Activity:
Below are the records; copy exactly the stretch from the line containing "composition, source, refractive index" through the line containing "nm, litharge, least", both ends included, and nothing else.

The records:

______________________________

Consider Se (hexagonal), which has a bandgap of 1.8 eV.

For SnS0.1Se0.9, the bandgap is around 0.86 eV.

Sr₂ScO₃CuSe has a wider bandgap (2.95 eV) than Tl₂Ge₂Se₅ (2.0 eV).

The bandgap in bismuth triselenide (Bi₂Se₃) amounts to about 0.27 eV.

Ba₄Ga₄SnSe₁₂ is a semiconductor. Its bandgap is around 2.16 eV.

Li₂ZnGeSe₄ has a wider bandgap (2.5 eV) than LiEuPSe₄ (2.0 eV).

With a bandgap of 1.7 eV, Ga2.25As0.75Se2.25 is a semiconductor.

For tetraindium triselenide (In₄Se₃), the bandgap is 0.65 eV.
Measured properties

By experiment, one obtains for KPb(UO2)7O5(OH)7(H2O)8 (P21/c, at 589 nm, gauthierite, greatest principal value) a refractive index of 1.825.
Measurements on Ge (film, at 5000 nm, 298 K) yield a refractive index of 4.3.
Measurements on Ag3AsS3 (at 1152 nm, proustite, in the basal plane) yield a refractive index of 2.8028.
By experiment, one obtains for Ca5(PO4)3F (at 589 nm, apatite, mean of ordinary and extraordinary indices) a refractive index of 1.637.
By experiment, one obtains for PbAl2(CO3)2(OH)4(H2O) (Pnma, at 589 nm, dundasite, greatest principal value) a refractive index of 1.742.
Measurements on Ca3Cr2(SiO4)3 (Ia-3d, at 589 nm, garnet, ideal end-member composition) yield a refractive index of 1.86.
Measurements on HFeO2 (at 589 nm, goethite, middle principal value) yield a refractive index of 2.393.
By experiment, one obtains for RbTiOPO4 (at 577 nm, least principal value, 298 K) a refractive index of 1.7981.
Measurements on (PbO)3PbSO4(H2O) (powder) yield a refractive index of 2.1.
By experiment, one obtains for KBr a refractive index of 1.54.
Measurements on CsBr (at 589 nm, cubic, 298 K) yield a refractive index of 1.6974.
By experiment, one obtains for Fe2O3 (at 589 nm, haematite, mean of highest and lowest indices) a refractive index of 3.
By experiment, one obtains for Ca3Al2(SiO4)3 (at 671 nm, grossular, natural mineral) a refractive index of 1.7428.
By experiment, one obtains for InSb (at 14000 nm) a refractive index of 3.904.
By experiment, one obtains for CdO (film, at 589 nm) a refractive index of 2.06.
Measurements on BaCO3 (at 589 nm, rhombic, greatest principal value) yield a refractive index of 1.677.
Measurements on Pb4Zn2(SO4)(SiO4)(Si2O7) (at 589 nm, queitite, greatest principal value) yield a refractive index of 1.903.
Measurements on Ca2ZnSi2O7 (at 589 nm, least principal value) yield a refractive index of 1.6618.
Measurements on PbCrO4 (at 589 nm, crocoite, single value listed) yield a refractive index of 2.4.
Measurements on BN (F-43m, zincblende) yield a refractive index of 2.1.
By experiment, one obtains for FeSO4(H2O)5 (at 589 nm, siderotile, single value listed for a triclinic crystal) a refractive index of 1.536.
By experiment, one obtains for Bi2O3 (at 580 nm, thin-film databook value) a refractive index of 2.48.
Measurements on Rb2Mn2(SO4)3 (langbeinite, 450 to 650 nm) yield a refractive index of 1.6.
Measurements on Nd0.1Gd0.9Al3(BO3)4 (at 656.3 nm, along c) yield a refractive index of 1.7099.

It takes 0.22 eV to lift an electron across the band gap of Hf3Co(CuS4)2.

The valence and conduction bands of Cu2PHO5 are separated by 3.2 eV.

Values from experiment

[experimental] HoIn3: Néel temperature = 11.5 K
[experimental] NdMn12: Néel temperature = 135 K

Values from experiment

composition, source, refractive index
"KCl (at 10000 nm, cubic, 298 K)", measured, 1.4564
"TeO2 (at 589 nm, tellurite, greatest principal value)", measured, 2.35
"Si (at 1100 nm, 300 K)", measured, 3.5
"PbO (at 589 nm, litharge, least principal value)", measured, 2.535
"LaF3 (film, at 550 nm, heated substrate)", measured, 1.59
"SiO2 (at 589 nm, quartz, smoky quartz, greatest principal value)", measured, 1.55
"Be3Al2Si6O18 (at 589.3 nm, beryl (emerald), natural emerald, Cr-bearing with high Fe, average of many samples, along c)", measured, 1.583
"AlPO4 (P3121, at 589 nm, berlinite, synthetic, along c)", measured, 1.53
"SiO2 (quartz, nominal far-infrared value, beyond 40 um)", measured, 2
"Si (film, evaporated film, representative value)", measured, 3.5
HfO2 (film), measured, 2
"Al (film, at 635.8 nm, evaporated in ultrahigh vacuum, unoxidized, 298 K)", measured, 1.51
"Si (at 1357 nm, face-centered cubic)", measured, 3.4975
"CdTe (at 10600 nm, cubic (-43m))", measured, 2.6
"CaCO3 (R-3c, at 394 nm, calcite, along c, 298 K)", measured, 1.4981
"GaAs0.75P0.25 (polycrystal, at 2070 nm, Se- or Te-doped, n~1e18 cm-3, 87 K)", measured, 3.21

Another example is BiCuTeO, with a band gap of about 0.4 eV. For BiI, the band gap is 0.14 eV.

______________________________

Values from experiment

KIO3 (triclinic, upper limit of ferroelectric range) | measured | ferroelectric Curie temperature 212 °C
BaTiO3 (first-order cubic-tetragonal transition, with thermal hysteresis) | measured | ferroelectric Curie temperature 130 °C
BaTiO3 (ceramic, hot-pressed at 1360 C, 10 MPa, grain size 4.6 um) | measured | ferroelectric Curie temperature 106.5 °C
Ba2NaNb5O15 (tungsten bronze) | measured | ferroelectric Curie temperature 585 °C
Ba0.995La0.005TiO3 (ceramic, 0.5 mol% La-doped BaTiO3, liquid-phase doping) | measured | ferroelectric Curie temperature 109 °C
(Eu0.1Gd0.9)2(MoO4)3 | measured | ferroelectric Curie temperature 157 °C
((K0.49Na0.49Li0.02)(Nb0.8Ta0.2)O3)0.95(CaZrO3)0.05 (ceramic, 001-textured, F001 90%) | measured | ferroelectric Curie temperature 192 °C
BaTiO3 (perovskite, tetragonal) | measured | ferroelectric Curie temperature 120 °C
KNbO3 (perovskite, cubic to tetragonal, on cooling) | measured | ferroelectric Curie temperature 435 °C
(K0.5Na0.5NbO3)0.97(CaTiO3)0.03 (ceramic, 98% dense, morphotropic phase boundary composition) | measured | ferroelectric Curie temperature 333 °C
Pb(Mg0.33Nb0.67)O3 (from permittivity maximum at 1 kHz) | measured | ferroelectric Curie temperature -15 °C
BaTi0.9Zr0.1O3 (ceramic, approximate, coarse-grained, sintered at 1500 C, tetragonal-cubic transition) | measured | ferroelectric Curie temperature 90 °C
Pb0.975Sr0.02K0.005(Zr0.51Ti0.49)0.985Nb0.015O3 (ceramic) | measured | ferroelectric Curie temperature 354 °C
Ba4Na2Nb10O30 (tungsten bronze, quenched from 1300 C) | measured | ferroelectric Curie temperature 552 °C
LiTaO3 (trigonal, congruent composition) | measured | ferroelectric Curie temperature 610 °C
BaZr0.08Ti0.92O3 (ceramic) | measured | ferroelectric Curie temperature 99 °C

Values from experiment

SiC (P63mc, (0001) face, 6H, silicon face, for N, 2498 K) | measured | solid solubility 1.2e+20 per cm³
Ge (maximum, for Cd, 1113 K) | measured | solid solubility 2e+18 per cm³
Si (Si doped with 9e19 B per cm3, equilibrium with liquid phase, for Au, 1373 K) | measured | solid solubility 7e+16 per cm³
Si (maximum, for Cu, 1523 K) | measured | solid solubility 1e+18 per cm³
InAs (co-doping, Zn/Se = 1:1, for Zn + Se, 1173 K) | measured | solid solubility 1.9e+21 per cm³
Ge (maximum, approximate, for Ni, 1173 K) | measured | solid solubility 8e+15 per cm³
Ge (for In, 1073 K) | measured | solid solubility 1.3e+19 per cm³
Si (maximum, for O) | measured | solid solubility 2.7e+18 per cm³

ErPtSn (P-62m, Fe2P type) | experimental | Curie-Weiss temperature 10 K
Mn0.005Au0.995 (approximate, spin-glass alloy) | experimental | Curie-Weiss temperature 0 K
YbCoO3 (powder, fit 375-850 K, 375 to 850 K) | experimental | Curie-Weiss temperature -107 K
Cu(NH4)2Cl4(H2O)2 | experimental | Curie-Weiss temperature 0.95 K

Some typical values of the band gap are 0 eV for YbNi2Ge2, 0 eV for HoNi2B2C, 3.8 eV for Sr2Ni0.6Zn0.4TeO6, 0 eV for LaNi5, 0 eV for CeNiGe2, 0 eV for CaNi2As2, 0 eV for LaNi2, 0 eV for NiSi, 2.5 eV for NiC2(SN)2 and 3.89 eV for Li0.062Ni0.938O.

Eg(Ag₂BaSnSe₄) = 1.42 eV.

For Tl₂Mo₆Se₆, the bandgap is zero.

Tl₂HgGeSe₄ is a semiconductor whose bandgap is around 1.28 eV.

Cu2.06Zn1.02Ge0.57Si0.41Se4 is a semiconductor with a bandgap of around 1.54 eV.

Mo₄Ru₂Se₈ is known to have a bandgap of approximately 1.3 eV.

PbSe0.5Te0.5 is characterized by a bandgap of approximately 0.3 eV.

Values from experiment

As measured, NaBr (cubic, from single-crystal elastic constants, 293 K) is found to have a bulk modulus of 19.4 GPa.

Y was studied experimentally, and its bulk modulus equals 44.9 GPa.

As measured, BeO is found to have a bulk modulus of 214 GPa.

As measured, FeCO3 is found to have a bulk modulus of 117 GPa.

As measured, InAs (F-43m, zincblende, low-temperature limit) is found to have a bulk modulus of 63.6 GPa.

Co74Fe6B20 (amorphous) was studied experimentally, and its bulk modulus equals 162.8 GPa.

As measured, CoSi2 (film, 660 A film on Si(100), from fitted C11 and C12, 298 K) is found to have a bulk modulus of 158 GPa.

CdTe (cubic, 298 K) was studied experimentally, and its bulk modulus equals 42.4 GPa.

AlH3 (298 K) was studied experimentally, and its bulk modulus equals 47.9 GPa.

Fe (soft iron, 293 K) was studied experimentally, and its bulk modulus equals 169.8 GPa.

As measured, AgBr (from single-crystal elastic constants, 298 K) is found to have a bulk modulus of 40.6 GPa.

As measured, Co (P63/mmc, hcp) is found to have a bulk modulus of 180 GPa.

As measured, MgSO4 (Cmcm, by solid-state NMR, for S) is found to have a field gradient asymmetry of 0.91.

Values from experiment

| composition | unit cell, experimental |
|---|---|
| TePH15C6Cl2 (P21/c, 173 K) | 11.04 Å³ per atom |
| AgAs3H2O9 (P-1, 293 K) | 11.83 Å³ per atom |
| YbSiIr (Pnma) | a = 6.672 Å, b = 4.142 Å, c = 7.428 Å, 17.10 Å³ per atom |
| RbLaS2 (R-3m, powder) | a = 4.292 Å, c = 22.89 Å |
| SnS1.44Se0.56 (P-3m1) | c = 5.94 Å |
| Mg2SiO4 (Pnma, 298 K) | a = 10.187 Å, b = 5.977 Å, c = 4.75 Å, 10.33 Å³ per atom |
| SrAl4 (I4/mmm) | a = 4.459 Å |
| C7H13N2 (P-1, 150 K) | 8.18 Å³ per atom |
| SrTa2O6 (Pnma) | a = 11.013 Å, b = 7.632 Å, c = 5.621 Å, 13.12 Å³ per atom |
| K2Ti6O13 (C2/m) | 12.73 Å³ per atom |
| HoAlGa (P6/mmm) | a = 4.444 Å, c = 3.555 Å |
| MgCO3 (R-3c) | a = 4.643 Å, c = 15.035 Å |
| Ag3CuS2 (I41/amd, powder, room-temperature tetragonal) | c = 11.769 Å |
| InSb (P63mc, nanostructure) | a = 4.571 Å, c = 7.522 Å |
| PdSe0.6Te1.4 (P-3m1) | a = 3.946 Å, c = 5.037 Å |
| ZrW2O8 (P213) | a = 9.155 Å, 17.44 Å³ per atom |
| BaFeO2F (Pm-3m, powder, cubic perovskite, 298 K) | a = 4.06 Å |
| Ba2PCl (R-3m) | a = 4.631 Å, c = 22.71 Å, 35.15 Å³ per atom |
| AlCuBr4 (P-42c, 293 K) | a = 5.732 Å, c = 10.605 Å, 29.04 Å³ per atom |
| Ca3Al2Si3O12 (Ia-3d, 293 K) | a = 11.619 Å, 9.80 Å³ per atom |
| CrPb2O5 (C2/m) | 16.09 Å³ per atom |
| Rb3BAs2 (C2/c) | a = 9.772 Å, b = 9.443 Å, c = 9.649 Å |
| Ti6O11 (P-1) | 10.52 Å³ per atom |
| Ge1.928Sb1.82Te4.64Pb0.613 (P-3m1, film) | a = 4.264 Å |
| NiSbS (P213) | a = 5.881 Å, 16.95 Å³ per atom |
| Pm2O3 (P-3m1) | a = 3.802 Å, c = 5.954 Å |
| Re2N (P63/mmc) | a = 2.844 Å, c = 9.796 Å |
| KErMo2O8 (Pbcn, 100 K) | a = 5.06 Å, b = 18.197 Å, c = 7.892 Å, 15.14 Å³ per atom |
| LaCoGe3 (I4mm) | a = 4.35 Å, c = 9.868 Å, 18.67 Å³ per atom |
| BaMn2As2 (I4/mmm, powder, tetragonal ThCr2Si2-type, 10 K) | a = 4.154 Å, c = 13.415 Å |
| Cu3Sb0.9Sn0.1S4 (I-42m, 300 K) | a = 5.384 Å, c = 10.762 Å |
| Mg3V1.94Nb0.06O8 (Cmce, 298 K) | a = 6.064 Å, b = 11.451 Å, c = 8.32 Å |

______________________________

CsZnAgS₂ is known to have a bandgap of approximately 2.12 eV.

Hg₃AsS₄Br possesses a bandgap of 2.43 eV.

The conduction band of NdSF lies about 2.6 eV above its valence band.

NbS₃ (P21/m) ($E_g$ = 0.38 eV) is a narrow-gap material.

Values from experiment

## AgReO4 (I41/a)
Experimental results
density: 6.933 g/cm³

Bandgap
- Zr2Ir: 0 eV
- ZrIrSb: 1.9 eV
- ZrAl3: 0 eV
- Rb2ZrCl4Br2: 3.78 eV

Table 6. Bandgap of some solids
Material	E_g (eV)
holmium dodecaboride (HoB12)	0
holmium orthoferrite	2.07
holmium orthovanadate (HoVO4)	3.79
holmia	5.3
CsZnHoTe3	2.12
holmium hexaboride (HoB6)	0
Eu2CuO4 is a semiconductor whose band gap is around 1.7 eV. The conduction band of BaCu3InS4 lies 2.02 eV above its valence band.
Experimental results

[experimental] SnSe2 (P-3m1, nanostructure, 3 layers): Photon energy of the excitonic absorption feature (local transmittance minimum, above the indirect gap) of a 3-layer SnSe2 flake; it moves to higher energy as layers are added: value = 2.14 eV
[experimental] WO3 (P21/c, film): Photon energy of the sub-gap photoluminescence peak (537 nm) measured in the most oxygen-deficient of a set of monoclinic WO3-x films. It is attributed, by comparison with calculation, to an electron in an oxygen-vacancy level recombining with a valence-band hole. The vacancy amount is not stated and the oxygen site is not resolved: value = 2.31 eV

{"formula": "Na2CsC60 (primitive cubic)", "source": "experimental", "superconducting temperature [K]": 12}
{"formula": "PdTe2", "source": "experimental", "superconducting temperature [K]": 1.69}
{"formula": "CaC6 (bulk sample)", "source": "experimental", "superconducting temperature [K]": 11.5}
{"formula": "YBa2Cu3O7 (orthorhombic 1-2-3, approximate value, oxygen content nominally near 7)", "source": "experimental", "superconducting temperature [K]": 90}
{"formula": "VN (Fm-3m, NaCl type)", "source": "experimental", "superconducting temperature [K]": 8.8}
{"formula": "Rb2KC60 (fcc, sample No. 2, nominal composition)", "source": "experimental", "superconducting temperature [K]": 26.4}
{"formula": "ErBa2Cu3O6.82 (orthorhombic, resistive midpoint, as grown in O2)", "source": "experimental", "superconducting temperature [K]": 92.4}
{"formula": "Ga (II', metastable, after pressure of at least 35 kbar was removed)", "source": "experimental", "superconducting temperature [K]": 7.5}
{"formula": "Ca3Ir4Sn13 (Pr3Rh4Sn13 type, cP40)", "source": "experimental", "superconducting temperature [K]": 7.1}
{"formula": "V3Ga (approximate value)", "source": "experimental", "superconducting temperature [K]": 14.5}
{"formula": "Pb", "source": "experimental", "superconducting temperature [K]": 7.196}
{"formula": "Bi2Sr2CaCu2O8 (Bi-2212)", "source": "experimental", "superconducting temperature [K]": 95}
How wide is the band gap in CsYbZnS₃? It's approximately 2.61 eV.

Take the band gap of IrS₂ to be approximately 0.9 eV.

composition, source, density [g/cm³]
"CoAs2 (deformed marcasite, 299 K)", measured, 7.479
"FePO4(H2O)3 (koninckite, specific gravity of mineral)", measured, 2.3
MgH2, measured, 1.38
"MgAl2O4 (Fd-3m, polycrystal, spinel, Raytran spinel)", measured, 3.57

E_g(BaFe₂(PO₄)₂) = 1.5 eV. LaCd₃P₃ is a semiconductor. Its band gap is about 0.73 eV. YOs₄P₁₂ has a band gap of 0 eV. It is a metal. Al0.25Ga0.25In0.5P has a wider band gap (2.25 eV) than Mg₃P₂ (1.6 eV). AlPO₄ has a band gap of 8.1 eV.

______________________________

Output for this task:
composition, source, refractive index
"KCl (at 10000 nm, cubic, 298 K)", measured, 1.4564
"TeO2 (at 589 nm, tellurite, greatest principal value)", measured, 2.35
"Si (at 1100 nm, 300 K)", measured, 3.5
"PbO (at 589 nm, litharge, least principal value)", measured, 2.535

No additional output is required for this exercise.